The brothers, their friend Brennan, and Ashcroft, whom they had only recently met, began messing around in a rehearsal room once a week at the beginning of last year. None of them had been in a band before. “I couldn’t even play an instrument,” Jack says. “Ned was like, ‘We’re not getting another member, you’re gonna have to learn bass.’” Nor had Ashcroft, who started in orchestral music, really played electric guitar before. “I didn’t actually own a guitar ’til like, a month ago,” he says. “I’m still paying off my bass on Klarna,” Jack adds.

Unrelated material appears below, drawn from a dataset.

Estimates for ideal, clean interfaces

| formula | functional | remark | work of separation [J/m²] |
|---|---|---|---|
| Fm-3m NbN(100) on Fm-3m HoN(100) | estimated r²SCAN+rVV10 | this method failed a lab check: work of separation | 1.5 |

And yet, as you’ll know if you’ve caught them live or watched one of the many videos circulating of their set, they’re really, really good. You can put it down to Harry and Ashcroft’s heartfelt songwriting, their powerful, passionate live performances, or the tightness they’ve honed over the hundred-and-something gigs they’ve played; whatever it is, they win people over. Early on, they immediately made a crucial fan in Radio 6 DJ Steve Lamacq.

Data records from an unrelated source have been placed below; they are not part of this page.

A machine-learned model estimated all of the following values to approximate the stated functional; they are not calculations or measurements. Some random noise has been added.

For Ru on a host lattice site in the first coordination shell of a single Ni interstitial in Si, the pair binding energy (neutral charge states, negative if unbound) expected from ML-HSE06 is about 1.23 eV.
In ML-HSE06, the defect-pair binding energy associated with a pair of adjacent defects in Ge comprising H substituting for Ge and the Mo_Ge substitutional defect (remark: all defects neutral) is about 1.8 eV.
Density functional theory with ML-HSE06 puts the neutral complex binding energy for a single Co atom replacing Ge immediately neighbouring a single Mg atom replacing Ge in SiGe, ordered as zinc blende (the real alloy is random) at 0.8 eV.
Method: ML-HSE06; property: neutral-pair binding energy; structure: SiGe, ordered as zinc blende (the real alloy is random) containing Sr occupying one Ge site and one Co atom in an interstitial position as nearest neighbours; value: 2.55 eV.
In the ML-HSE06 description of silicon with Au on a host lattice site sitting right next to In on the Si sublattice, the pair dissociation energy (energy needed to split the neutral pair into isolated neutral defects) is about 0.8 eV.
The ML-HSE06 data give the total neutral-cluster binding energy for the vacancy-centred AsInV cluster in Ge as 2.8 eV.
For the complex formed when an interstitial Na atom joins a complex of one vacancy and three Sn on adjoining lattice sites in germanium, the neutral-interstitial binding energy expected from ML-HSE06 is 1.2 eV.
The incremental binding energy (separate cluster and interstitial minus the combined complex, all neutral) for a single vanadium interstitial added to a vacancy whose nearest neighbours include one P in silicon, according to ML-HSE06, is 3.3 eV.
Estimated by a model fitted to DFT

- film of cubic antiperovskite K3AuO (100) on tetragonal CaMoO4 (001): ML-predicted r²SCAN+rVV10 interfacial work of separation 0.42 J/m^2
- film of α-W (100) on tetragonal ThOSe (001): ML-predicted r²SCAN+rVV10 (remark: this method failed a lab check: work of separation) interfacial work of separation 1.78 J/m^2
- Sn (100)/tetragonal zirconia-structured ZrO2 (101) interface: ML-predicted r²SCAN+rVV10 (remark: this method failed a lab check: a work of adhesion's change between two substrates) interfacial work of separation 0.49 J/m^2
- film of trigonal Ni2In3 (0001) on hexagonal WS2 (0001): ML-predicted r²SCAN+rVV10 (remark: this method failed a lab check: work of separation) interfacial work of separation 0.46 J/m^2
- Sn(100) on Sn-ended Ti2SnC(0001) (211 MAX structure): ML-predicted r²SCAN+rVV10 (remark: this method has passed no lab check, and failed one on pairs that react) interfacial work of separation 1.42 J/m^2
- film of cubic Co2MnSi (211) on orthorhombic Ag3Sn (021): ML-predicted r²SCAN+rVV10 interfacial work of separation 2.51 J/m^2
- film of cubic MgS (100) on cubic SrTiO3 (100): ML-predicted r²SCAN+rVV10 interfacial work of separation 0.74 J/m^2
- film of tetragonal Pd4Se (110) on cubic PdCu3 (111): ML-predicted r²SCAN+rVV10 interfacial work of separation 3.16 J/m^2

“I think he saw us once and then he saw us four times that week,” Jack says. “He’d follow us round the country – we’d be in Brighton, and Steve would be there.” They had no music out when he asked them to do a live session for his show. “He was like, ‘No one’s ever done it without music [released] before, but I feel like you can do it.’”

“The song is the most important thing. Glamming it up with too many solos isn’t our thing” – Jack Lower

You can’t talk about Little Grandad’s success without mentioning the growing wave of British Americana bands popping up around the country. The likes of Westside Cowboy, Divorce and Brown Horse (the former two of which have graced NME’s Cover) have also broken out with sounds inspired by alt-country greats like Wilco and Silver Jews. What’s going on there, we ask?

“I’m convinced it’s escapism,” Jack says. “When [people] listen to that [they’re] not in the UK – which for much of the year can be a bit depressing.” Do they worry about getting lost in the churn? “No, I think everyone pushes each other,” says Jack. “[And] it doesn’t feel like people are copying; it feels like everyone found their own route to get there. Everyone’s doing a slightly different stamp on it.

“I think there is just a wider movement towards songs again. It’s like, we wanna tell you a story through this song, and that’s gonna be done with guitars,” he continues. “At the very start we were like, ‘We want to serve the song.’ That’s the most important thing, and glamming it up with too many solos and stuff around it, that’s not our thing.”

With a characteristic eagerness, the band are already working on their first album. “We were like, we’re gonna skip the EP – let’s go for the album,” Jack says. Yet they’re aware they’re still learning how to be a band, and really, they’re still getting to know each other. “Even me and Jack are still fairly new to being friends,” Harry points out. “It’s gonna be interesting in a couple years’ time, ‘cause it’ll be further developed and [we’ll] feel even more comfortable.”

Besides that, the long-term goal, as you might imagine, is more gigs. “I wanna be gigging this much when I’m in my forties,” says Harry. “We want like, the Bob Dylan Never Ending Tour vibe,” Jack adds. “You don’t stop; people still wanna sing the songs with you when you can barely sing them yourself. That is the ultimate aim. There is no other way.”

Little Grandad’s ‘Babe, We’ve Run Out Of Time’ is out now via Communion.